Retype all of the entries that appear below, keeping them exactly as they are.
· · · · ·
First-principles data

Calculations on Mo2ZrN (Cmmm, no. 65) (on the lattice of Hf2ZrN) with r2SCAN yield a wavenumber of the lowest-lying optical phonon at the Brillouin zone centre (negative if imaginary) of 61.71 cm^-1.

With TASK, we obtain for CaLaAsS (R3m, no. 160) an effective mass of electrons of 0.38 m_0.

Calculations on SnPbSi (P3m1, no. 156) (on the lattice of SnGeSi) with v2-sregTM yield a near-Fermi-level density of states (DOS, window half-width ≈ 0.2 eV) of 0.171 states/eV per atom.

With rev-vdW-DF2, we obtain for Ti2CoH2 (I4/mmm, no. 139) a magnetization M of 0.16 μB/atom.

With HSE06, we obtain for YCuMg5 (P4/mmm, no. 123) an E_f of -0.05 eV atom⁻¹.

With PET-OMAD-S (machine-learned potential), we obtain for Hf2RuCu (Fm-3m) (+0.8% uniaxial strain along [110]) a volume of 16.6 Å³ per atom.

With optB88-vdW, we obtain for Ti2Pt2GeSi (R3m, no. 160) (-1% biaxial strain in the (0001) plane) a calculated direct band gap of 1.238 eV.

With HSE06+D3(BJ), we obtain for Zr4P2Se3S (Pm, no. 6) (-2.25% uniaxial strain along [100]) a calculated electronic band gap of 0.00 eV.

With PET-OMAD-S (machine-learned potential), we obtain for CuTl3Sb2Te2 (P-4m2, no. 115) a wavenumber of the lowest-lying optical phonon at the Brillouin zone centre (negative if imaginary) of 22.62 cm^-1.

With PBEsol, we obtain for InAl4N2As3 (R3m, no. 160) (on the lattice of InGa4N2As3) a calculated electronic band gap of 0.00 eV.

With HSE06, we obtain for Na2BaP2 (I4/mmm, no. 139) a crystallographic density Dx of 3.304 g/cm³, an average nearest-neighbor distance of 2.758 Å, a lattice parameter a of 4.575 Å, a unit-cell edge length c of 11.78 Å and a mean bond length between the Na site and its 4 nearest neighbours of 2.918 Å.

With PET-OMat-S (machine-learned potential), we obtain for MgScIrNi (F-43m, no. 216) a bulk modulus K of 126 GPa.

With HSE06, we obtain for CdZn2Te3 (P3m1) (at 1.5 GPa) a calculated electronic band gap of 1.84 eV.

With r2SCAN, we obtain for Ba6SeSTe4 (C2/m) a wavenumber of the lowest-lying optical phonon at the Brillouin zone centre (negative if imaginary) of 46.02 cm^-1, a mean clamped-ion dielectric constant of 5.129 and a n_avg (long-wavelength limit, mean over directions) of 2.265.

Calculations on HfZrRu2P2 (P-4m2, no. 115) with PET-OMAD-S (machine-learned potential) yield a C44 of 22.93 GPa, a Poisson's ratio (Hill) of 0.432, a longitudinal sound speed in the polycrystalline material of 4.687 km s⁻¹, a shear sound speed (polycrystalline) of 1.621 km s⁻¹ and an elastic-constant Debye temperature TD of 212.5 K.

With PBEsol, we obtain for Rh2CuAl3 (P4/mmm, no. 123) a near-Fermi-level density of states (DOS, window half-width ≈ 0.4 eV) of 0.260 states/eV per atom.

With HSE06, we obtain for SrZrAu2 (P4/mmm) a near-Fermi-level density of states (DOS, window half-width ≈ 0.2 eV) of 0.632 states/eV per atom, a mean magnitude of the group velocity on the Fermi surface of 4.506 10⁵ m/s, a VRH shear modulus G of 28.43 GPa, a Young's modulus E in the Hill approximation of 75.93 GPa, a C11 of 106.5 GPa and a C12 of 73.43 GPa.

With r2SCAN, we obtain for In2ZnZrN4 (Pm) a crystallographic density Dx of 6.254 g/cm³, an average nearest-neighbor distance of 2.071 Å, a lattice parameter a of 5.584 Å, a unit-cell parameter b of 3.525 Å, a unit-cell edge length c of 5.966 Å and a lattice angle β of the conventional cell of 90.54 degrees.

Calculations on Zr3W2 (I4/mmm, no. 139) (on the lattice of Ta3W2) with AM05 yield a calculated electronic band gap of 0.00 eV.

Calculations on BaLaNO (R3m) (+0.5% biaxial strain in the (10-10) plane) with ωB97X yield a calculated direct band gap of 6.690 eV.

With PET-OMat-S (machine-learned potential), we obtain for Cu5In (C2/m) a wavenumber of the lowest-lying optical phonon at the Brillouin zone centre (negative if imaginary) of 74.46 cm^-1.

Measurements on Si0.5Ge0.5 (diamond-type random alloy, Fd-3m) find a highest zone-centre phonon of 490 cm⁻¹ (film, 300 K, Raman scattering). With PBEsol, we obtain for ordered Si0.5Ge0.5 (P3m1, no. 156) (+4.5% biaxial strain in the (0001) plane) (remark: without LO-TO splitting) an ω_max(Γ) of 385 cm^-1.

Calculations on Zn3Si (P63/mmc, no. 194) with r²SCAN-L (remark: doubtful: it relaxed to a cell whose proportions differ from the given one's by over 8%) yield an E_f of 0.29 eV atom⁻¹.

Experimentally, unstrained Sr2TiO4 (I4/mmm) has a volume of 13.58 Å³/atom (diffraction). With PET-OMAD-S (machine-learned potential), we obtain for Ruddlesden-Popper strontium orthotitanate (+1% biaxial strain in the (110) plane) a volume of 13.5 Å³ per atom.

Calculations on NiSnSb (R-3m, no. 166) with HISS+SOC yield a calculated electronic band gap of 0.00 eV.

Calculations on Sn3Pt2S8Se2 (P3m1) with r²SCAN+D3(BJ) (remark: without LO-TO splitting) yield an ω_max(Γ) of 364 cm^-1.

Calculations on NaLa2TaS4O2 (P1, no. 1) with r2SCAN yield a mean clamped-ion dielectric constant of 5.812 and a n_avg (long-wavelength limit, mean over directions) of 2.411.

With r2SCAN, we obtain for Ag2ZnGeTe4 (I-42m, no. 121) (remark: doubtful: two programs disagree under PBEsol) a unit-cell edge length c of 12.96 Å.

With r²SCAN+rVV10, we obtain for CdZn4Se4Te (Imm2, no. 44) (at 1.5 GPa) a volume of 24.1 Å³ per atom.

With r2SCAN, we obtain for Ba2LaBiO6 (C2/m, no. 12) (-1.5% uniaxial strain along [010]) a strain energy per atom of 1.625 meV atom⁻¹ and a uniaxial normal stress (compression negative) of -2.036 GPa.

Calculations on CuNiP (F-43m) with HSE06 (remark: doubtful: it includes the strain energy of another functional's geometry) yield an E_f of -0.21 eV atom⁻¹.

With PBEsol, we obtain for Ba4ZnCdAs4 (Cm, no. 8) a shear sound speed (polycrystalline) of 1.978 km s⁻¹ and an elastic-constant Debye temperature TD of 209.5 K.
· · · · ·
- EXERCISE RESPONSE:
First-principles data

Calculations on Mo2ZrN (Cmmm, no. 65) (on the lattice of Hf2ZrN) with r2SCAN yield a wavenumber of the lowest-lying optical phonon at the Brillouin zone centre (negative if imaginary) of 61.71 cm^-1.

With TASK, we obtain for CaLaAsS (R3m, no. 160) an effective mass of electrons of 0.38 m_0.

Calculations on SnPbSi (P3m1, no. 156) (on the lattice of SnGeSi) with v2-sregTM yield a near-Fermi-level density of states (DOS, window half-width ≈ 0.2 eV) of 0.171 states/eV per atom.

With rev-vdW-DF2, we obtain for Ti2CoH2 (I4/mmm, no. 139) a magnetization M of 0.16 μB/atom.

With HSE06, we obtain for YCuMg5 (P4/mmm, no. 123) an E_f of -0.05 eV atom⁻¹.

With PET-OMAD-S (machine-learned potential), we obtain for Hf2RuCu (Fm-3m) (+0.8% uniaxial strain along [110]) a volume of 16.6 Å³ per atom.

With optB88-vdW, we obtain for Ti2Pt2GeSi (R3m, no. 160) (-1% biaxial strain in the (0001) plane) a calculated direct band gap of 1.238 eV.

With HSE06+D3(BJ), we obtain for Zr4P2Se3S (Pm, no. 6) (-2.25% uniaxial strain along [100]) a calculated electronic band gap of 0.00 eV.

With PET-OMAD-S (machine-learned potential), we obtain for CuTl3Sb2Te2 (P-4m2, no. 115) a wavenumber of the lowest-lying optical phonon at the Brillouin zone centre (negative if imaginary) of 22.62 cm^-1.

With PBEsol, we obtain for InAl4N2As3 (R3m, no. 160) (on the lattice of InGa4N2As3) a calculated electronic band gap of 0.00 eV.

With HSE06, we obtain for Na2BaP2 (I4/mmm, no. 139) a crystallographic density Dx of 3.304 g/cm³, an average nearest-neighbor distance of 2.758 Å, a lattice parameter a of 4.575 Å, a unit-cell edge length c of 11.78 Å and a mean bond length between the Na site and its 4 nearest neighbours of 2.918 Å.

With PET-OMat-S (machine-learned potential), we obtain for MgScIrNi (F-43m, no. 216) a bulk modulus K of 126 GPa.

With HSE06, we obtain for CdZn2Te3 (P3m1) (at 1.5 GPa) a calculated electronic band gap of 1.84 eV.

With r2SCAN, we obtain for Ba6SeSTe4 (C2/m) a wavenumber of the lowest-lying optical phonon at the Brillouin zone centre (negative if imaginary) of 46.02 cm^-1, a mean clamped-ion dielectric constant of 5.129 and a n_avg (long-wavelength limit, mean over directions) of 2.265.

Calculations on HfZrRu2P2 (P-4m2, no. 115) with PET-OMAD-S (machine-learned potential) yield a C44 of 22.93 GPa, a Poisson's ratio (Hill) of 0.432, a longitudinal sound speed in the polycrystalline material of 4.687 km s⁻¹, a shear sound speed (polycrystalline) of 1.621 km s⁻¹ and an elastic-constant Debye temperature TD of 212.5 K.

With PBEsol, we obtain for Rh2CuAl3 (P4/mmm, no. 123) a near-Fermi-level density of states (DOS, window half-width ≈ 0.4 eV) of 0.260 states/eV per atom.

With HSE06, we obtain for SrZrAu2 (P4/mmm) a near-Fermi-level density of states (DOS, window half-width ≈ 0.2 eV) of 0.632 states/eV per atom, a mean magnitude of the group velocity on the Fermi surface of 4.506 10⁵ m/s, a VRH shear modulus G of 28.43 GPa, a Young's modulus E in the Hill approximation of 75.93 GPa, a C11 of 106.5 GPa and a C12 of 73.43 GPa.

With r2SCAN, we obtain for In2ZnZrN4 (Pm) a crystallographic density Dx of 6.254 g/cm³, an average nearest-neighbor distance of 2.071 Å, a lattice parameter a of 5.584 Å, a unit-cell parameter b of 3.525 Å, a unit-cell edge length c of 5.966 Å and a lattice angle β of the conventional cell of 90.54 degrees.

Calculations on Zr3W2 (I4/mmm, no. 139) (on the lattice of Ta3W2) with AM05 yield a calculated electronic band gap of 0.00 eV.

Calculations on BaLaNO (R3m) (+0.5% biaxial strain in the (10-10) plane) with ωB97X yield a calculated direct band gap of 6.690 eV.

With PET-OMat-S (machine-learned potential), we obtain for Cu5In (C2/m) a wavenumber of the lowest-lying optical phonon at the Brillouin zone centre (negative if imaginary) of 74.46 cm^-1.

Measurements on Si0.5Ge0.5 (diamond-type random alloy, Fd-3m) find a highest zone-centre phonon of 490 cm⁻¹ (film, 300 K, Raman scattering). With PBEsol, we obtain for ordered Si0.5Ge0.5 (P3m1, no. 156) (+4.5% biaxial strain in the (0001) plane) (remark: without LO-TO splitting) an ω_max(Γ) of 385 cm^-1.

Calculations on Zn3Si (P63/mmc, no. 194) with r²SCAN-L (remark: doubtful: it relaxed to a cell whose proportions differ from the given one's by over 8%) yield an E_f of 0.29 eV atom⁻¹.

Experimentally, unstrained Sr2TiO4 (I4/mmm) has a volume of 13.58 Å³/atom (diffraction). With PET-OMAD-S (machine-learned potential), we obtain for Ruddlesden-Popper strontium orthotitanate (+1% biaxial strain in the (110) plane) a volume of 13.5 Å³ per atom.

Calculations on NiSnSb (R-3m, no. 166) with HISS+SOC yield a calculated electronic band gap of 0.00 eV.

Calculations on Sn3Pt2S8Se2 (P3m1) with r²SCAN+D3(BJ) (remark: without LO-TO splitting) yield an ω_max(Γ) of 364 cm^-1.

Calculations on NaLa2TaS4O2 (P1, no. 1) with r2SCAN yield a mean clamped-ion dielectric constant of 5.812 and a n_avg (long-wavelength limit, mean over directions) of 2.411.

With r2SCAN, we obtain for Ag2ZnGeTe4 (I-42m, no. 121) (remark: doubtful: two programs disagree under PBEsol) a unit-cell edge length c of 12.96 Å.

With r²SCAN+rVV10, we obtain for CdZn4Se4Te (Imm2, no. 44) (at 1.5 GPa) a volume of 24.1 Å³ per atom.

With r2SCAN, we obtain for Ba2LaBiO6 (C2/m, no. 12) (-1.5% uniaxial strain along [010]) a strain energy per atom of 1.625 meV atom⁻¹ and a uniaxial normal stress (compression negative) of -2.036 GPa.

Calculations on CuNiP (F-43m) with HSE06 (remark: doubtful: it includes the strain energy of another functional's geometry) yield an E_f of -0.21 eV atom⁻¹.

With PBEsol, we obtain for Ba4ZnCdAs4 (Cm, no. 8) a shear sound speed (polycrystalline) of 1.978 km s⁻¹ and an elastic-constant Debye temperature TD of 209.5 K.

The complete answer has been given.